I have an application pulling blocks of data (typically 100-1000 rows from a 20ish million row parquet file) with ~ 15 columns of which I use maybe 10. I am querying the parquet file with a simple

SELECT col1,col2 etc from read_parquet('/path/to/parquet.pq') where key= 'value'.

The code was originally python and with the equivalent python bindings, wrapping into duckdb.sql( <query>).df() it takes ~ 150 milliseconds per query. I run 1000s of these. I'm seeing more like 2.5 seconds with duckdb.net, with the bulk of the time spent in the executereader call. I also tried just a command line invocation with duckdb -c '<query>' and it's also around 150 milliseconds, so duckdb.net is the outlier. The data set isn't shareable but assuming I can recreate something similar, I can try to share something. The data aren't super interesting - lots of float and int columns mainly with a few small string cols. My access pattern is something like

#r "nuget:DuckDB.NET.Data.Full"
open DuckDB.NET.Data
open System

let connection = new DuckDBConnection("DataSource=:memory:")
connection.Open()

let getDataBlock (path:string) (key_value:string) =
    use command = connection.CreateCommand()
    command.CommandText <- $"SELECT col1,col2,col3,col4 etc FROM read_parquet('{path}') where key = '{key_value}'"
    [|  use reader = command.ExecuteReader()
        while reader.Read() do
            yield { Col1 = reader.GetInt32(0)
                    Col2 = reader.GetString(1)
                    Col3 = reader.GetDouble(3)
                    Col4 = reader.GetFloat(4) |> float
                    // etc - 12 cols
                    }
        |]

I guess short of building and sending a synthetic data set, I had a few questions - is this surprising? Should this be more than 10x slowed than the underlying duckdb libraries. Am I doing something really dumb here that is hurting performance? I tried async versions of the API and saw no improvements. It's the ExecuteReader call that takes 99% of the time. My profiling couldn't get inside the duckdb libraries but I'm going to try to build them and profile the whole things as a next step.

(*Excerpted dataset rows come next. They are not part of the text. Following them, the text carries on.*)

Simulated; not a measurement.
{"formula": "LaIrAl5", "space_group": "P4/mmm", "property": "Bader charges", "method": {"name": "r²SCAN, with Bader's analysis of the density", "program": "our DFT code", "known_error": "In our tests on over 100 crystals, our DFT code's and VASP's mean charges of an element differed by 0.01 e in the median, and by about 0.3 e at most, in perchlorates, where our DFT code's match a calculation with all the electrons."}, "notes": ["Sites are numbered by element in the order of the structure's list, and are given only where an element's atoms differ by 0.05 e or more.", "A Bader charge is not an oxidation state: in a salt it's usually smaller, and in an alloy it also counts how the atoms share the space.", "Our own script averages the atoms' charges, and gives any maximum of the density on a bond between two like atoms of a non-metal or metalloid to those atoms.", "Electrons between the atoms, as in an electride, count as an atom's unless the density has a maximum there.", "The values leave out spin–orbit coupling."], "values": {"mean_charges_e": {"La": 0.97, "Ir": -4.99, "Al": 0.8}, "charges_of_unlike_sites_e": {"Al1": -0.47, "Al2": 1.12}, "mean_basin_volumes_Å3": {"La": 21.6, "Ir": 42.1, "Al": 14.4}}, "structure": {"cell": {"a": 4.365, "c": 7.111}, "sites": [["La", "1a", 0, 0, 0], ["Ir", "1b", 0, 0, 0.5], ["Al", "1c", 0.5, 0.5, 0], ["Al", "4i", 0, 0.5, 0.3132]], "relaxed_in": "r²SCAN", "starting_structure": "a calculated one from the Alexandria database"}, "ground_state": {"method": "r²SCAN", "program": "our DFT code", "energy_above_hull_meV_per_atom": 73, "magnetic_order": "none"}, "run_times": {"this_property": ["Our DFT code, r²SCAN single point with Bader charges (7 atoms, 640 k-points): 12 s on 4 vCPUs (AMD EPYC)."]}}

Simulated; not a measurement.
{"formula": "C16H12Cl2F2N2", "space_group": "P2_1/c", "property": "Bader charges", "method": {"name": "r²SCAN+rVV10, with Bader's analysis of the density", "program": "our DFT code", "known_error": "In our tests on over 100 crystals, our DFT code's and VASP's mean charges of an element differed by 0.01 e in the median, and by about 0.3 e at most, in perchlorates, where our DFT code's match a calculation with all the electrons."}, "notes": ["Sites are numbered by element in the order of the structure's list, and are given only where an element's atoms differ by 0.05 e or more.", "A Bader charge is not an oxidation state: in a salt it's usually smaller, and in an alloy it also counts how the atoms share the space.", "Our own script averages the atoms' charges, and gives any maximum of the density on a bond between two like atoms of a non-metal or metalloid to those atoms.", "The remaining notes are on the crystal's structure and ground state.", "In a crystal of molecules, the gap in r²SCAN+rVV10 was typically 35 to 45% narrower than by G₀W₀ in our tests."], "values": {"mean_charges_e": {"C": 0.22, "H": 0.06, "N": -1.24, "Cl": -0.22, "F": -0.69}, "charges_of_unlike_sites_e": {"C1": 0.38, "C2": 0.75, "C3": -0.02, "C4": 0.03, "C5": -0.01, "C6": 0.54, "C7": 0.01, "C8": 0.09, "H1": 0.02, "H2": 0.07, "H3": 0.08, "H4": 0.03, "H5": 0.1, "H6": 0.07}, "mean_basin_volumes_Å3": {"C": 9.4, "H": 6.7, "N": 15.4, "Cl": 28.1, "F": 15.7}}, "structure": {"cell": {"a": 7.057, "b": 11.29, "c": 10.278, "beta": 121.07}, "sites": [["C", "4e", 0.1171, 0.0178, 0.0626], ["C", "4e", 0.1968, 0.0333, 0.3108], ["C", "4e", 0.2318, 0.6326, 0.9846], ["C", "4e", 0.2386, 0.5117, 0.9569], ["C", "4e", 0.2621, 0.6719, 0.1218], ["C", "4e", 0.2784, 0.0675, 0.5723], ["C", "4e", 0.2989, 0.5909, 0.2347], ["C", "4e", 0.3059, 0.0292, 0.7093], ["H", "4e", 0.1314, 0.1149, 0.0689], ["H", "4e", 0.1894, 0.1298, 0.2971], ["H", "4e", 0.1983, 0.6938, 0.8939], ["H", "4e", 0.2338, 0.516, 0.5314], ["H", "4e", 0.2537, 0.7346, 0.6425], ["H", "4e", 0.322, 0.6199, 0.3423], ["N", "4e", 0.168, 0.536, 0.7045], ["Cl", "4e", 0.3404, 0.1324, 0.8433], ["F", "4e", 0.29, 0.1839, 0.551]], "relaxed_in": "r²SCAN+rVV10", "starting_structure": "a measured one from the Crystallography Open Database"}, "ground_state": {"method": "r²SCAN+rVV10", "program": "our DFT code", "energy_above_hull_meV_per_atom": 338, "magnetic_order": "none"}, "run_times": {"this_property": ["Our DFT code, r²SCAN+rVV10 single point with Bader charges (68 atoms, 60 k-points): 68 s on 16 vCPUs (Intel Xeon)."]}}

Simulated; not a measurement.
{"formula": "Cs2UI6", "space_group": "Fm-3m", "property": "altermagnetism and spin splitting", "method": {"name": "r²SCAN+U (U = 1 eV on uranium)", "program": "dft", "known_error": "Its classing of a given order agreed with a second analysis for all 137 antiferromagnets in our tests, so it is as sure as the calculated order and structure."}, "notes": ["These values belong to the calculated collinear order, which may well not be the real one, and another order would have others.", "The values leave out spin–orbit coupling.", "The remaining notes are on the crystal's structure and ground state.", "The moments on uranium are the spins alone, without the orbital moment, which opposes the spin and is usually as large or larger. The real moments on uranium, and their order, may be quite different, or they may vanish.", "An order of f orbitals can distort a crystal far more here than it really does.", "In our tests on UO₂, CeO₂ and CeF₃, the gap in r²SCAN+U was about 1 to 3 eV too narrow (against the measured gaps in Chen and Kaltsoyannis, J. Phys. Chem. C 126, 11426, 2022; Lukens et al., Chemical Science, 2023; and Itoh et al., Journal of Luminescence, 2009).", "With spin–orbit coupling a gap in r²SCAN+U is usually too narrow, so it needn't be nearer the real one than the gap without.", "r²SCAN+U can choose the wrong magnetic order, or give one to a crystal that really has none."], "caution": "The crystal's structure or ground state is in some doubt; see the notes after the results.", "structure": {"cell": {"a": 12.071}, "sites": [["Cs", "8c", 0.25, 0.25, 0.25], ["U", "4a", 0, 0, 0], ["I", "24e", 0.2501, 0, 0]], "relaxed_in": "r²SCAN+U (U = 1 eV on uranium)", "starting_structure": "a calculated one, made by putting other elements into a structure from the Materials Project or the Crystallography Open Database and relaxing it with the learned potential PET-OMat"}, "values": {"is_altermagnet": false, "largest_spin_moment_within_a_sphere_μB": 2.05}, "ground_state": {"method": "r²SCAN+U", "program": "dft", "energy_above_hull_meV_per_atom": 0, "magnetic_order": "antiferromagnetic", "kind_of_order_is_decided_in_this_method": false}, "notes_on_the_results": {"notes": ["In the calculated order, spins are opposed in 2/3 of the U–U pairs at 8.54 Å and in none at 12.07 Å. The real crystal's pattern can be another.", "It isn't an altermagnet, since a translation takes one spin's atoms to the other's, which makes the two spins' bands the same at every k-point. None of the orders that were searched is one.", "The remaining notes are on the crystal's structure and ground state.", "The magnetic order is undecided, since the states that were compared may fill their orbitals differently.", "An earlier run with moments ended about 35 meV per atom below the ground state that is given, in a state of the electrons that the final runs didn't find again. So the crystal's energy is probably too high by about that, and the differences between its magnetic orders are in doubt.", "An order of the f orbitals strains the crystal by up to 1.3% and shifts atoms by up to 0.02 Å, which is averaged out in the structure that is given.", "The ground state's band edges weren't searched for again with spin–orbit coupling, so its gap with that may be too wide."]}}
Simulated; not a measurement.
{"formula": "TiS2", "space_group": "P-3m1", "property": "surface energy and band edges", "of": {"face": "(0 0 0 1)", "termination": "S, with Ti at 1.41 Å beneath it as cut"}, "method": {"name": "r²SCAN+rVV10 on a slab, with HSE06 for the band edges that are marked so", "program": "dft", "known_error": "In our tests on ten faces, ionisation energies were on average 0.4 eV off in HSE06 and 0.8 in r²SCAN, and up to 1.1 and 1.7 too low (MgO), and seven faces' affinities 0.3 and 0.4 eV off on average, and up to 0.9 and 1.2; the surface energy is untested."}, "notes": ["Layers, chains or molecules can stay where the learned potential left them, with forces under the limit, so the outer atoms' moves are unsure.", "The cut breaks no bond between nearest neighbours.", "The slab is bare and stoichiometric. A learned potential (PET-OMat) chose its cut and starting positions, from which r²SCAN+rVV10 relaxed it, with its middle held. A reconstruction may have been missed."], "caution": "The crystal's structure or ground state is in some doubt; see the notes after the results.", "structure": {"cell": {"a": 3.411, "c": 5.74}, "sites": [["Ti", "1a", 0, 0, 0], ["S", "2d", "1/3", "2/3", 0.2448]], "relaxed_in": "r²SCAN+rVV10", "starting_structure": "a measured one from the Crystallography Open Database", "slab": {"atoms": 12, "thickness_A": 23.0, "surface_cell": {"a": 3.41, "b": 3.41, "gamma": 120.0}}}, "values": {"surface_energy_J_per_m2": 0.18, "cleavage_energy_meV_per_A2": 22.7, "ionisation_energy_eV": 6.09, "electron_affinity_eV": 5.95, "ionisation_energy_hse06_eV": 6.29, "electron_affinity_hse06_eV": 5.67, "gap_at_face_eV": 0.13, "tensile_surface_stress_averaged_over_directions_N_per_m": 0.0, "outer_atoms_move_out_from_slab_middle_A": {"S": 0.01}}, "ground_state": {"method": "r²SCAN+rVV10", "program": "dft", "energy_above_hull_meV_per_atom": 0, "magnetic_order": "none"}, "notes_on_the_results": {"notes": ["The remaining notes are on the crystal's structure and ground state.", "In r²SCAN+rVV10, a gap as narrow as this crystal's is often half the real one, or less."]}, "run_times": {"this_property": ["The learned potential PET-OMat, first guess at the structure, which DFT may not use (3 atoms): 10 s on 4 vCPUs (AMD EPYC).", "The learned potential PET-OMat, screening and relaxations of candidate slabs (at most 128 atoms, 12 faces): 42 s on 16 vCPUs (Intel Xeon).", "r²SCAN+rVV10 relaxation in a fixed cell (9 atoms, 49 k-points, cell with vacuum, 3 steps): 57 s on 4 vCPUs (Intel Xeon).", "r²SCAN+rVV10 relaxation in a fixed cell (12 atoms, 49 k-points, cell with vacuum, 2 steps): 7 s on 16 vCPUs (AMD EPYC).", "r²SCAN+rVV10 single point, 4 runs: from 3 s (3 atoms, 486 k-points) to 16 s (12 atoms, 81 k-points, cell with vacuum) on 4 vCPUs (AMD EPYC), summing to 37 s.", "r²SCAN+rVV10 single point with band energies, 3 runs: from 3 s (3 atoms, 375 k-points, bands at 1 k-point) to 22 s (12 atoms, 81 k-points, bands at 19 k-points, cell with vacuum) on 4 vCPUs (AMD EPYC), summing to 29 s.", "HSE06 single point with band energies (3 atoms, 288 k-points, bands at 3 k-points): 26 s on 16 vCPUs (AMD EPYC).", "HSE06 single point, 2 runs: 11 s (9 atoms, 25 k-points, cell with vacuum) and 30 s (3 atoms, 288 k-points) on 16 vCPUs.", "Together these used 40 vCPU-minutes."]}}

Any thoughts / help appreciated.

Giorgi commented 6 months ago

I will need data to check but I think that the sql method doesn't execute/fetch the results. Can you see how much time the following takes in Python? SELECT col1,col2 etc from read_parquet('/path/to/parquet.pq') where key= 'value'

daz10000 commented 6 months ago

Yes, when I first did the benchmarking with .sql() it was suspiciously fast - 3 milliseconds per fetch, and was suspicious it wasn't pulling the actual columns (and it wasn't). If you explicitly convert result to a dataframe with .df() it does the full fetch. I even made it calculate some summary statistics like average of a few columns to ensure it had actually fetched the data. That pushed it up to 150ms from 3ms. I don't know how duckdb.net is getting out to 2500 ms still. I am trying to get it built from source so I can push the profiling down a layer right now.

duckdb.sql("select col1,col2,col3 etc from read_parquet('<path.pq>) where key = 'value'").df()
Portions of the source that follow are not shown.